Blog

The Digital Agency for International Development

Solar Diaries - Day 5 & 6 - Behaviour Modification and Diet Failure

By Alan Jackson on 18 September 2010

Day 5

A cloudy day. This is one of the interesting things about taking responsibility for my electricity production - it's not just that I replace the electricity I used to use. The awareness I am getting is modifying my behaviour.

I generally think of myself as someone who tries not to waste energy. I turn lights off when I leave rooms etc. But trying to run my working life off an under-dimensioned solar power system is being a real education in energy wastage.

Today I'm having the usual one hour lunch break. Normally I would probably leave my computer on. Today I don't even suspend the laptop, I shut it down completely... and unplug its 12 volt regulator. I want to see 0.00 amps flowing out of the battery when I'm not using it.

I'm also aware that I'm starting the day with a fairly empty battery and it's cloudy - so today I'm not using the external monitor...

(time passes)

...I got through the day but around 5pm the solar charger shut down the load to protect the battery from getting too flat. So I worked the rest of the day, up to 6:30, using the internal battery of the laptop. By the end of the day I've got 10 minutes battery left on my laptop, about the same on the Samsung / PixelQi netbook and a shut down deep cycle battery. Hmmm. (I'm actually writing this blog entry on Day 6 because I ran out of power on Day 5)

Day 6

The forecast was for sun this morning, potentially worsening through the day. I'm starting the day with an empty solar battery and no reserves on the laptops. I have to get up early (early for me anyway, if not early by international standards) to get the panel out. At a push, the sun starts being usable from about 8am so I've got 2 hours to get enough charge on the battery. PV Panel out the front of the house

Luckily, yesterday evening, the 15m extension cables for the PV panel arrived so I don't have to lug the battery around. I start by dragging the panel upstairs to the east facing bedroom to try and get the early sun. By the time I've got it all plugged in the sun's rising high enough that it's hitting the doorstep out the front. I take it down there instead.
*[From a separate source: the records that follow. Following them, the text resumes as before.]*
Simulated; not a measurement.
{"series": "Reductive elimination of H–OH from MH3(OH), in the gas", "what_changes": "the central atom, M", "about": "These values are gathered from the members' own records, and the series may have further members that aren't given here. A pair of members is compared in the methods that have both. The methods disagree on it if two put it in opposite orders, each by more than any stated margin, and it's otherwise too close to tell if one is within that margin. Signs are counted likewise. A percentage is null where the mean size is within the margin. Agreement between methods doesn't show that they're right.", "quantities": [{"quantity": "the reaction's enthalpy at 298 K, in kJ/mol", "methods_and_checks": ["Single points, in Gaussian bases, on PBE0-D3(BJ) structures, with shared vibrational and spin–orbit terms. CCSD(T) is in a triple-zeta basis, with MP2's correction to quadruple zeta. A member may never have been made. The check that follows covers only the members that are marked as within it. On 16 measured enthalpies of reductive elimination (of H2, CH4, SiH4 or a halogen, mostly from groups 13 and 14), ωB97M-V is off by a mean of 11 kJ/mol (3.7%), and passes the marks that were set beforehand."], "members": [{"member": "SiH3(OH)", "ωB97M-V": 303.5, "PBE0-D3(BJ)": 311.8, "r²SCAN-D4": 326.7, "ωB97M(2)": 308.6, "CCSD(T)": 306.0}, {"member": "GeH3(OH)", "ωB97M-V": 157.5, "PBE0-D3(BJ)": 167.8, "r²SCAN-D4": 181.1, "ωB97M(2)": 169.9, "CCSD(T)": 162.4}, {"member": "SnH3(OH)", "ωB97M-V": 89.6, "PBE0-D3(BJ)": 90.0, "r²SCAN-D4": 101.9, "ωB97M(2)": 94.3, "CCSD(T)": 84.1}], "agreement": {"margin": 4.0, "all methods": {"on_each_member's_sign": {"agree": 3, "disagree": 0}, "on_each_pair's_order": {"agree": 3, "disagree": 0}}, "PBE0-D3(BJ) against ωB97M-V": {"on_each_member's_sign": {"agree": 3, "disagree": 0}, "on_each_pair's_order": {"agree": 3, "disagree": 0}, "mean_difference": 6.33, "mean_absolute_difference_as_percent_of_the_mean_size": 3.5, "mean_absolute_difference_in_changes_between_members_as_percent_of_their_mean_size": 4.6}, "r²SCAN-D4 against ωB97M-V": {"on_each_member's_sign": {"agree": 3, "disagree": 0}, "on_each_pair's_order": {"agree": 3, "disagree": 0}, "mean_difference": 19.7, "mean_absolute_difference_as_percent_of_the_mean_size": 10.7, "mean_absolute_difference_in_changes_between_members_as_percent_of_their_mean_size": 5.3}, "ωB97M(2) against ωB97M-V": {"on_each_member's_sign": {"agree": 3, "disagree": 0}, "on_each_pair's_order": {"agree": 3, "disagree": 0}, "mean_difference": 7.4, "mean_absolute_difference_as_percent_of_the_mean_size": 4.0, "mean_absolute_difference_in_changes_between_members_as_percent_of_their_mean_size": 3.6}, "CCSD(T) against ωB97M-V": {"on_each_member's_sign": {"agree": 3, "disagree": 0}, "on_each_pair's_order": {"agree": 3, "disagree": 0}, "mean_difference": 0.633, "mean_absolute_difference_as_percent_of_the_mean_size": 2.3, "mean_absolute_difference_in_changes_between_members_as_percent_of_their_mean_size": 4.9}}}, {"quantity": "the saddle point's enthalpy over the separate reactants at 298 K, in kJ/mol", "methods_and_checks": ["Single points, in Gaussian bases, on PBE0-D3(BJ) structures, with shared vibrational and spin–orbit terms. CCSD(T) is in a triple-zeta basis, with MP2's correction to quadruple zeta. A member may never have been made. The check that follows covers only the members that are marked as within it. A check on 9 measured activation energies (of β-hydride elimination from alkyls of B, Al and Ga, and of the decay of SiH4, Si2H6 and GeH4) missed its marks, as only 5 gave a saddle in PBE0. With ωB97M-V added for such saddles, 9 of the same cases give one, and ωB97M-V is off by a mean of 10 kJ/mol (6.3%), and most on Si2H6, whose saddle lies under its products. Its changes between like molecules are 83% off, and too few are clear for a verdict."], "members": [{"member": "SiH3(OH)", "ωB97M-V": 327.6, "PBE0-D3(BJ)": 315.8, "r²SCAN-D4": 313.6, "ωB97M(2)": 334.7, "CCSD(T)": 334.5}, {"member": "GeH3(OH)", "ωB97M-V": 241.7, "PBE0-D3(BJ)": 231.8, "r²SCAN-D4": 223.1, "ωB97M(2)": 247.5, "CCSD(T)": 243.0}, {"member": "SnH3(OH)", "ωB97M-V": 207.6, "PBE0-D3(BJ)": 193.1, "r²SCAN-D4": 183.3, "ωB97M(2)": 208.6, "CCSD(T)": 201.8}], "agreement": {"margin": 4.0, "all methods": {"on_each_member's_sign": {"agree": 3, "disagree": 0}, "on_each_pair's_order": {"agree": 3, "disagree": 0}}, "PBE0-D3(BJ) against ωB97M-V": {"on_each_member's_sign": {"agree": 3, "disagree": 0}, "on_each_pair's_order": {"agree": 3, "disagree": 0}, "mean_difference": -12.1, "mean_absolute_difference_as_percent_of_the_mean_size": 4.7, "mean_absolute_difference_in_changes_between_members_as_percent_of_their_mean_size": 3.8}, "r²SCAN-D4 against ωB97M-V": {"on_each_member's_sign": {"agree": 3, "disagree": 0}, "on_each_pair's_order": {"agree": 3, "disagree": 0}, "mean_difference": -19.0, "mean_absolute_difference_as_percent_of_the_mean_size": 7.3, "mean_absolute_difference_in_changes_between_members_as_percent_of_their_mean_size": 8.6}, "ωB97M(2) against ωB97M-V": {"on_each_member's_sign": {"agree": 3, "disagree": 0}, "on_each_pair's_order": {"agree": 3, "disagree": 0}, "mean_difference": 4.63, "mean_absolute_difference_as_percent_of_the_mean_size": 1.8, "mean_absolute_difference_in_changes_between_members_as_percent_of_their_mean_size": 5.1}, "CCSD(T) against ωB97M-V": {"on_each_member's_sign": {"agree": 3, "disagree": 0}, "on_each_pair's_order": {"agree": 3, "disagree": 0}, "mean_difference": 0.8, "mean_absolute_difference_as_percent_of_the_mean_size": 1.8, "mean_absolute_difference_in_changes_between_members_as_percent_of_their_mean_size": 10.6}}}]}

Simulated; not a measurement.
{"series": "RuO4* → RuO3* + O*, on the clean faces of conductors", "what_changes": "the face", "about": "These values are gathered from the members' own records, and the series may have further members that aren't given here. A pair of members is compared in the methods that have both. The methods disagree on it if two put it in opposite orders, each by more than any stated margin, and it's otherwise too close to tell if one is within that margin. Signs are counted likewise. A percentage is null where the mean size is within the margin. Agreement between methods doesn't show that they're right.", "quantities": [{"quantity": "the barrier, as the rise from the reactants to the highest of them, the top and the products, in eV", "methods_and_checks": ["Plane-wave PAW DFT. rev-vdW-DF2 made the structures and vibrations, from starts that learned potentials proposed, and r²SCAN+rVV10, optB88-vdW and RPBE are single points on those structures. optB88-vdW is close kin to rev-vdW-DF2, so their agreement shows little, and RPBE has no dispersion, so it binds large fragments too weakly. A star marks what is adsorbed. Each fragment is alone in its cell on a clean face, where a film that grows is crowded and rough. Energies are electronic, with no zero-point energy unless they say so. Against 15 barriers of small molecules on Ru, Rh, Ir and NiAl, derived from measurements (three are those of functionals that match molecular beams, one of them RPBE), the mean absolute error was 0.41 eV (46% of the mean size) in rev-vdW-DF2, 0.50 (55%) in r²SCAN+rVV10, 0.35 (39%) in optB88-vdW and 0.16 (18%) in RPBE. On average rev-vdW-DF2 put the 7 from the gas 0.56 eV (77%) too low, the 5 splittings on the surface 0.29 eV (31%) too low and the 3 recombinations 0.28 eV (22%) too high. In rev-vdW-DF2, 29 differences between them of over 0.2 eV (0.87 on average) were 58% off, and 86% had the right sign. So rev-vdW-DF2 missed our pass mark (0.2 eV and 25%, with differences under 50% off and 85% right in sign). RPBE met it. Trends between faces are barely tested. No measured case had a halogen, a precursor or a large ligand, or was on Mo or a silicide. In all 26 whole reactions that were checked against tabulated enthalpies (of metal halides, carbonyls and RuO₄), all four methods put the way from the gaseous precursor to the film too far uphill, by a mean 1.6 to 1.9 eV a molecule (47% to 57% of the mean size). Their spread doesn't show this error, and how it's shared among the steps is unknown."], "members": [{"member": "CsCl-type RuSi(110)", "note": "The top moves an atom of the slab by 1.45 Å, so it doesn't simply lie on the face as that was cut.", "rev-vdW-DF2": 0.89, "r²SCAN+rVV10": 0.9, "optB88-vdW": 1.06, "RPBE": 0.84}, {"member": "Ru(0001)", "note": "The saddle's mode hardly changes the reacting Ru–O distance, so it's mainly another motion, such as a turn, a slide or an approach to the slab. Further bonds part past its top. On PET-MAD the molecule broke as it landed in 25 of 64 tries, so it probably also has a faster way to split than this one.", "rev-vdW-DF2": 0.13, "r²SCAN+rVV10": 0.08, "optB88-vdW": 0.14, "RPBE": 0.22}, {"member": "Ru(10-11)", "note": "On PET-MAD the molecule broke as it landed in 41 of 112 tries, so it probably also has a faster way to split than this one.", "rev-vdW-DF2": 0.12, "r²SCAN+rVV10": 0.16, "optB88-vdW": 0.14, "RPBE": 0.06}, {"member": "Ru(10-15)", "note": "On PET-MAD the molecule broke as it landed in 26 of 112 tries, so it probably also has a faster way to split than this one.", "rev-vdW-DF2": 0.1, "r²SCAN+rVV10": 0.1, "optB88-vdW": 0.1, "RPBE": 0.09}, {"member": "RuAl(100)", "note": "RuO4* moves an atom of the slab by 0.77 Å, so it doesn't simply lie on the face as that was cut. The minimum just after the top is shallow, and lies 0.73 eV above the products apart. The way on from there wasn't followed, so the barrier may be too low.", "rev-vdW-DF2": 0.74, "r²SCAN+rVV10": 0.77, "optB88-vdW": 0.76, "RPBE": 0.73}], "agreement": {"margin": 0.05, "all methods but RPBE": {"on_each_member's_sign": {"agree": 5, "disagree": 0}, "on_each_pair's_order": {"agree": 7, "disagree": 0, "too_close_to_tell": 3}}, "all methods": {"on_each_member's_sign": {"agree": 5, "disagree": 0}, "on_each_pair's_order": {"agree": 7, "disagree": 1, "too_close_to_tell": 2}}, "r²SCAN+rVV10 against rev-vdW-DF2": {"on_each_member's_sign": {"agree": 5, "disagree": 0}, "on_each_pair's_order": {"agree": 7, "disagree": 0, "too_close_to_tell": 3}, "mean_difference": 0.006, "mean_absolute_difference_as_percent_of_the_mean_size": 6.6, "mean_absolute_difference_in_changes_between_members_as_percent_of_their_mean_size": 9.5}, "optB88-vdW against rev-vdW-DF2": {"on_each_member's_sign": {"agree": 5, "disagree": 0}, "on_each_pair's_order": {"agree": 7, "disagree": 0, "too_close_to_tell": 3}, "mean_difference": 0.044, "mean_absolute_difference_as_percent_of_the_mean_size": 11.1, "mean_absolute_difference_in_changes_between_members_as_percent_of_their_mean_size": 15.9}, "RPBE against rev-vdW-DF2": {"on_each_member's_sign": {"agree": 5, "disagree": 0}, "on_each_pair's_order": {"agree": 7, "disagree": 0, "too_close_to_tell": 3}, "mean_difference": -0.008, "mean_absolute_difference_as_percent_of_the_mean_size": 11.1, "mean_absolute_difference_in_changes_between_members_as_percent_of_their_mean_size": 15.5}}}, {"quantity": "the reaction's energy, in eV", "methods_and_checks": ["Plane-wave PAW DFT. rev-vdW-DF2 made the structures and vibrations, from starts that learned potentials proposed, and r²SCAN+rVV10, optB88-vdW and RPBE are single points on those structures. optB88-vdW is close kin to rev-vdW-DF2, so their agreement shows little, and RPBE has no dispersion, so it binds large fragments too weakly. A star marks what is adsorbed. Each fragment is alone in its cell on a clean face, where a film that grows is crowded and rough. Energies are electronic, with no zero-point energy unless they say so. Against 9 binding energies of H, O and small molecules on Ru, Rh and Ir, derived from measurements, the mean absolute error was 0.33 eV (29% of the mean size) in rev-vdW-DF2, 0.49 (43%) in r²SCAN+rVV10, 0.33 (29%) in optB88-vdW and 0.29 (25%) in RPBE. In rev-vdW-DF2, all of them were too strong. RPBE's error is mostly that of NH₃ and two alkanes, which it binds too weakly or not at all. In rev-vdW-DF2, 7 differences between them of over 0.2 eV (0.61 on average) were 25% off, and 100% had the right sign. So rev-vdW-DF2 missed our pass mark (0.2 eV and 25%, with differences under 50% off and 85% right in sign). Trends between faces are barely tested. No measured case had a halogen, a precursor or a large ligand, or was on Mo or a compound. In all 26 whole reactions that were checked against tabulated enthalpies (of metal halides, carbonyls and RuO₄), all four methods put the way from the gaseous precursor to the film too far uphill, by a mean 1.6 to 1.9 eV a molecule (47% to 57% of the mean size). Their spread doesn't show this error, and how it's shared among the steps is unknown."], "members": [{"member": "Ru(0001)", "rev-vdW-DF2": -1.22, "r²SCAN+rVV10": -1.35, "optB88-vdW": -1.2, "RPBE": -1.35}, {"member": "Ru(10-11)", "rev-vdW-DF2": -0.55, "r²SCAN+rVV10": -0.62, "optB88-vdW": -0.46, "RPBE": -0.39}, {"member": "Ru(10-15)", "rev-vdW-DF2": -0.93, "r²SCAN+rVV10": -0.97, "optB88-vdW": -0.92, "RPBE": -1.08}, {"member": "RuAl(100)", "note": "RuO4* moves an atom of the slab by 0.77 Å, so it doesn't simply lie on the face as that was cut.", "rev-vdW-DF2": -0.16, "r²SCAN+rVV10": -0.05, "optB88-vdW": -0.08, "RPBE": -0.36}], "agreement": {"margin": 0.05, "all methods but RPBE": {"on_each_member's_sign": {"agree": 3, "disagree": 0, "too_close_to_tell": 1}, "on_each_pair's_order": {"agree": 6, "disagree": 0}}, "all methods": {"on_each_member's_sign": {"agree": 3, "disagree": 0, "too_close_to_tell": 1}, "on_each_pair's_order": {"agree": 5, "disagree": 0, "too_close_to_tell": 1}}, "r²SCAN+rVV10 against rev-vdW-DF2": {"on_each_member's_sign": {"agree": 3, "disagree": 0, "too_close_to_tell": 1}, "on_each_pair's_order": {"agree": 6, "disagree": 0}, "mean_difference": -0.0325, "mean_absolute_difference_as_percent_of_the_mean_size": 12.2, "mean_absolute_difference_in_changes_between_members_as_percent_of_their_mean_size": 21.1}, "optB88-vdW against rev-vdW-DF2": {"on_each_member's_sign": {"agree": 4, "disagree": 0}, "on_each_pair's_order": {"agree": 6, "disagree": 0}, "mean_difference": 0.05, "mean_absolute_difference_as_percent_of_the_mean_size": 7.0, "mean_absolute_difference_in_changes_between_members_as_percent_of_their_mean_size": 8.4}, "RPBE against rev-vdW-DF2": {"on_each_member's_sign": {"agree": 4, "disagree": 0}, "on_each_pair's_order": {"agree": 5, "disagree": 0, "too_close_to_tell": 1}, "mean_difference": -0.08, "mean_absolute_difference_as_percent_of_the_mean_size": 22.4, "mean_absolute_difference_in_changes_between_members_as_percent_of_their_mean_size": 30.9}}}]}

"mean_absolute_difference_in_changes_between_members_as_percent_of_their_mean_size": 23.3}, "CCSD(T) on a cluster against r²SCAN+rVV10": {"on_each_member's_sign": {"agree": 3, "disagree": 0}, "on_each_pair's_order": {"agree": 3, "disagree": 0}, "mean_difference": 0.18, "mean_absolute_difference_as_percent_of_the_mean_size": 14.8, "mean_absolute_difference_in_changes_between_members_as_percent_of_their_mean_size": 23.3}, "RPBE against r²SCAN+rVV10": {"on_each_member's_sign": {"agree": 3, "disagree": 0}, "on_each_pair's_order": {"agree": 3, "disagree": 0}, "mean_difference": 0.55, "mean_absolute_difference_as_percent_of_the_mean_size": 45.2, "mean_absolute_difference_in_changes_between_members_as_percent_of_their_mean_size": 48.8}}}, {"quantity": "the reaction energy, in eV", "methods_and_checks": ["Plane-wave PAW DFT on slabs in the DFT code, with no zero-point terms. A learned potential proposed the structures, r²SCAN+rVV10 converged them, and any other method is a single point on those. Where 19 saddles from the same search were set against experiments, mostly for small molecules on silicon and metals, r²SCAN+rVV10's energy from the gas was off by 0.38 eV on average (76% of their mean size), and too low in 18. Against seven measured activation energies of eliminations from silanes, halodisilanes and germanes in the gas, r²SCAN+rVV10 with zero-point terms was off by 0.18 eV on average (8%), and missed our mark on the changes between like reactions (0.28 eV off, or about 100% of their mean size). On those molecules ωB97M-V (7%) and CCSD(T) (5%) met our marks. The highest step of one atom's removal didn't predict the measured activation energies of eight whole etches of Si and SiO₂, and missed our mark. Four of those, all by halogens or their atoms, had a stage for which no path to a stable product was found, and the other four were off by 1.0 eV on average (about 80%). RPBE has no dispersion term, so can put a state that dispersion binds, as it does a large adsorbed molecule, far too high. The methods' agreement is therefore also counted without it. A value “on a cluster” is a hybrid's on the slab, corrected to the named method on a cluster that is cut from it, and so isn't independent of that hybrid's."], "members": [{"member": "0, (*O)₃SiF, bond to *O (a back bond)", "note": "Its own record lists a doubt. It's to the lowest product found, which is at another bond or site than the path. The path's own is -1.14 eV in r²SCAN+rVV10.", "r²SCAN+rVV10": -1.65, "HSE06-D3(BJ)": -1.54, "rev-vdW-DF2": -1.52, "RPBE": -1.3, "ωB97M-V": -1.61}, {"member": "1, (*O)₂SiF₂, bond to *O (a back bond)", "note": "Its own record lists a doubt. It's to the lowest product found, which is at another bond or site than the path. The path's own is -0.60 eV in r²SCAN+rVV10.", "r²SCAN+rVV10": -0.66, "HSE06-D3(BJ)": -0.56, "rev-vdW-DF2": -0.58, "RPBE": -0.44, "ωB97M-V": -0.58}, {"member": "2, (*O)SiF₃, bond to *O (a back bond)", "note": "Its own record lists a doubt. It's to the lowest product found. The path's own is -0.07 eV in r²SCAN+rVV10.", "r²SCAN+rVV10": -0.13, "HSE06-D3(BJ)": -0.02, "rev-vdW-DF2": -0.11, "RPBE": -0.26, "ωB97M-V": -0.11}], "agreement": {"margin": 0.03, "all methods but RPBE": {"on_each_member's_sign": {"agree": 2, "disagree": 0, "too_close_to_tell": 1}, "on_each_pair's_order": {"agree": 3, "disagree": 0}}, "all methods": {"on_each_member's_sign": {"agree": 2, "disagree": 0, "too_close_to_tell": 1}, "on_each_pair's_order": {"agree": 3, "disagree": 0}}, "HSE06-D3(BJ) against r²SCAN+rVV10": {"on_each_member's_sign": {"agree": 2, "disagree": 0, "too_close_to_tell": 1}, "on_each_pair's_order": {"agree": 3, "disagree": 0}, "mean_difference": 0.107, "mean_absolute_difference_as_percent_of_the_mean_size": 13.1, "mean_absolute_difference_in_changes_between_members_as_percent_of_their_mean_size": 0.7}, "rev-vdW-DF2 against r²SCAN+rVV10": {"on_each_member's_sign": {"agree": 3, "disagree": 0}, "on_each_pair's_order": {"agree": 3, "disagree": 0}, "mean_difference": 0.0767, "mean_absolute_difference_as_percent_of_the_mean_size": 9.4, "mean_absolute_difference_in_changes_between_members_as_percent_of_their_mean_size": 7.2}, "ωB97M-V against r²SCAN+rVV10": {"on_each_member's_sign": {"agree": 3, "disagree": 0}, "on_each_pair's_order": {"agree": 3, "disagree": 0}, "mean_difference": 0.0467, "mean_absolute_difference_as_percent_of_the_mean_size": 5.7, "mean_absolute_difference_in_changes_between_members_as_percent_of_their_mean_size": 3.9}, "RPBE against r²SCAN+rVV10": {"on_each_member's_sign": {"agree": 3, "disagree": 0}, "on_each_pair's_order": {"agree": 3, "disagree": 0}, "mean_difference": 0.147, "mean_absolute_difference_as_percent_of_the_mean_size": 28.7, "mean_absolute_difference_in_changes_between_members_as_percent_of_their_mean_size": 31.6}}}]}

The panel's bigger than any of the panes in our windows so there would always be a shadow from the window frame which would seriously reduce the power output.

As the minutes tick by I'm glued to the multi-meter watching the voltage slowly climb, repeatedly running out the front, rotating the panel to face the sun. (There is some debate about whether it is better to spend money on mechanical trackers or on more static PV panels instead. However manual tracking is free... if a complete pain in the back-side.) It gets to 10am, time to start work, and the solar charger is still disconnecting the load. I use my last few minutes of laptop battery to skype in to the office for the morning meeting and then, with a sad face, I plug the laptop into the mains. I've broken my mains-free diet. And what's even more irritating is it's a gloriously sunny day. There's probably enough power coming off the PV panel to run the laptop directly, but I'm not set up to do that... yet. Digital-Resilience #fail.

I'm hoping the battery will get enough charge over the weekend to see me through next week. Until I've built my office-cum-shed with the south-facing roof in the garden, I've got nothing to attach the PV panel to in a permanent way. We're away for the weekend and I'm worried the panel might go for a walk if I leave it out in the garden so it's currently inside standing vertical against a west-facing window. Knowing the PV panel is less than optimally placed is taking some of the joy out of the fabulous sunshine we're having today. I did try and persuade the family to bring the battery and panel away with us. They think I'm obsessed. Luckily for family relations the panel is too big to fit in the boot of the car and the battery is too heavy to carry on the train.

If I make even more gridbeam I could, in true agile fashion, just make the roof of the shed.